Part of these things refer to the design. For the question is asked, whether the plan of executing this deed appears to have been one carefully devised and considered, or whether it was adopted so hastily that it is not likely that any one should have gone on to crime so rashly. And in this inquiry we ask also whether the deed could have been done with equal ease in any other manner; or whether it could have happened by chance. For very often if there has been a want of money, or means, or assistants, there would not appear to have been any opportunity of doing such a deed. If we take careful notice in this way, we shall see that all these circumstances which are attributed to things, and those too which are attributed to persons, fit one another. In this case it is neither easy nor necessary, as it is in the former divisions, to draw distinctions as to how the accuser and how the advocate for the defence ought to handle each topic. It is not necessary, because, when the case is once stated, the circumstances themselves will teach those men, who do not expect to find everything imaginable in this treatise, what is suitable for each case; and they will apply a reasonable degree of understanding to the rules which are here laid down, in the way of comparing them with the systems of others. And it is not easy, because it would be an endless business to enter into a separate explanation with respect to every portion of every case; and besides, these circumstances are adapted to each part of the case in different manners on different occasions.

XIV. Wherefore it will be desirable to consider what we have now set forth. And our mind will approach invention with more ease, if it often and carefully goes over both its own relation and that of the opposite party, of what has been done; and if, eliciting what suspicions each part gives rise to, it considers why, and with what intention, and with what hopes and plans, each thing was done. Why it was done in this manner rather than in that; why by this man rather than by that; why it was done without any assistant, or why with this one; why no one was privy to it, or why somebody was, or why this particular person was; why this was done before; why this was not done before; why it was done in this particular instance; why it was done afterwards; what was done designedly, or what came as a consequence of the original action; whether the speech is consistent with the facts or with itself; whether this is a token of this thing, or of that thing, or of both this and that, and which it is a token of most; what has been done which ought not to have been done, or what has not been done which ought to have been done.

When the mind considers every portion of the whole business with this intention, then the topics which have been reserved, will come into use, which we have already spoken of; and certain arguments will be derived from them both separately and unitedly.
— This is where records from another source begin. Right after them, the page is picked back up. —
Estimates, from a fitted model

For each compound: ML-estimated work function [eV]; ML-estimated thermal conductivity k [W/(cm K)]; ML-estimated Debye temperature [K]; ML-estimated polycrystalline bulk modulus [GPa]
S3ScTb (Pnma) 4.56, 0.0152, 329, 80
Ti0.67Hf0.33C 4.34, 0.339, 717, 240
TlBi0.6Sb0.4Te2 (R-3m) 4.74, 0.0077, 157, 35
Tb0.05Yb0.95Pd 3.03, 0.248, 180, 90
Ga2In 4.09, 0.56, 179, 54
Al6Ba 3.23, 0.248, 401, 57
HgK2Se2 3.96, 0.0087, 153, 20
BaFe1.79Co0.21As2 3.17, 0.0201, 298, 69
B4.0109Te0.2111Co 4.97, 0.256, 775, 210
La0.87Sr0.13B6 2.58, 0.75, 756, 170
Ge4Nb5 4.38, 0.097, 423, 180
S0.9958Te0.0042 5.08, 0.0186, 184, 9
Pd0.05Ag0.95 4.41, 3.16, 234, 110
LiFeAs0.2Sb0.8 3.39, 0.0339, 273, 53
La0.61Sr0.39MnO3 4.69, 0.097, 483, 150
CoFPPb 4.19, 0.058, 255, 80
CsB8 (P6222) 2.50, 0.330, 782, 130
CuGe 4.72, 0.53, 330, 100
C0.95N0.05 4.82, 0.83, 960, 120
Mg2Pm 3.30, 0.131, 268, 42
Sb2Se2.51S0.49 5.12, 0.0087, 180, 30
Cl12S2Sn (R-3) 5.64, 0.0091, 150, 9
AgP2PbSe6 (P-31c) 5.19, 0.0104, 164, 32
Sr0.4Y0.6B6 3.26, 0.354, 876, 180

A fitted model's guesses for possibly hypothetical materials (not simulated directly)

When a TaGe2/InAlP2(001) stack is calculated with ML-r2SCAN meta-GGA, the interfacial energy γ is 1.1 J/m^2.
When Mn3CrFe3O10 (manganese chromium iron oxide) (#5) is calculated with ML-HSE06 hybrid DFT, the estimated energy band gap is 2.0 eV.
We ran ML-r²SCAN+rVV10 with HSE06 band edges on a MgGeO3(11-1) [C2/c]/MoTe2(0001) [P63/mmc] stack and found that its band offset VBM(film) − VBM(substrate) is -2.6 eV.
When Ga-As-Se-Ge glass (20 at.% As, 17 at.% Se and 12 at.% Ge, balance Ga) is calculated with ML-r²SCAN+D3 (remark: a learned potential made the glass), the form. energy is -0.3 eV/atom.
We ran ML-r2SCAN meta-GGA on Ta2MoCo20B6 (tantalum molybdenum cobalt boride) (#225) and found that its plasma frequency ω_p is 2.3 eV.
When Sc2Pt9Sb (scandium platinum antimonide) (#123) is calculated with ML-r2SCAN meta-GGA, the electrical resistivity at 300 K is 34 μΩ-cm.
We ran ML-r2SCAN meta-GGA on CaPo2AuO6 (#65) and found that its estimated energy band gap is 0.0 eV.
When Zr5Fe4Si2Ir2 (#176) is calculated with ML-GGA-PBEsol, the electrical resistivity at 300 K is 111 μΩ-cm.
Values estimated by a neural network for known or invented materials (not calculations):

V7Ru (I4/mmm) was studied in ML-r²SCAN, where its Debye temperature equals 373 K.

## scheelite-type NH4TcO4, interstitial Tc (Tc_i)
ML-DD-RSH-CAM results
remark: further charges may be stable
E(0/+1) - E_VBM: 4.84 eV

## amorphous Zr43Si27Al24Ta6 oxynitride with 36% N
ML-r2SCAN+rVV10 results
remark: a learned potential made the glass
Young's modulus E: 145 GPa

## Zr3Ir on diamond(111)
ML-r2SCAN with HSE06 band edges results
remark: this method failed a lab check
n-type Schottky barrier height: 4.04 eV

## InxAl1−xAs (x = 0.6875)/Hg0.125Zn0.6875Cd0.1875Se heterojunction (substrate: InAs(001))
ML-HSE06 + SOC results
remark: this method failed a lab check
conduction band offset of the second layer with respect to the first layer: 0.02 eV

## (100) Ru4MoPd4 surface (space group I4/m)
ML-r2SCAN meta-GGA results
WF: 4.52 eV

## Ca4TiN4 (space group P-1), N-site B (B_N)
ML-r2SCAN with HSE06 band edges results
remark: further charges may be stable
E(-1/0) - E_VBM: 1.71 eV

## TiBeZnGeN4 (space group I-42d), (102) surface
ML-RPBE results
E_ads(H) from RPBE: -0.95 eV

## LaOCl(001) (matlockite structure)/Ag(001) interface
ML-r2SCAN+rVV10 with HSE06 band edges results
n-type Schottky barrier height: 1.44 eV

## SnP2N4 (space group Pna2_1)
ML-r2SCAN+rVV10 results
electron effective mass m*: 1.05 mₑ

## (10-10) Hf5ZrN6 surface (space group P6_3/mmc)
ML-r2SCAN meta-GGA results
WF: 3.08 eV

## Ni5Sn10Te4Se6F10 (space group P1)
ML-r2SCAN meta-GGA results
predicted electronic band gap: 0.36 eV

## rhombohedral Ti5Al2C3(0001)/hexagonal CdS(11-20)
ML-r2SCAN+rVV10 with HSE06 band edges results
remark: this method failed a lab check
n-type Schottky barrier height: -0.09 eV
| Compound | Space group | Theory | Result |
|---|---|---|---|
| Ti2Ni2Ir2ZnIn | P-4m2, tetragonal | ML-r2SCAN | E_form (SOC) -0.5 eV atom⁻¹ |
| YbZrNi6Ge2Ru4 | P4/mmm, tetragonal | ML-r2SCAN | reflectance at a wavelength of 633 nm 61 % |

Part of which arguments will depend on what is probable, part on what is necessary; there will be added also to conjecture questions, testimony, reports. All of which things each party ought to endeavour by a similar use of these rules to turn to the advantage of his own cause. For it will be desirable to suggest suspicions from questions, from evidence, and from some report or other, in the same manner as they have been derived from the cause, or the person, or the action.

Wherefore those men appear to us to be mistaken who think that this kind of suspicion does not need any regular system, and so do those who think that it is better to give rules in a different manner about the whole method of conjectural argument. For all conjecture must be derived from the same topics; for both the cause of every rumour and the truth of it will be found to arise from the things attributed to him who in his inquiry has made any particular statement and to him who has done so in his evidence. But in every cause a part of the arguments is joined to that cause alone which is expressed, and it is derived from it in such a manner that it cannot be very conveniently transferred from it to all other causes of the same kind; but part of it is more rambling, and adapted either to all causes of the same kind, or at all events to most of them.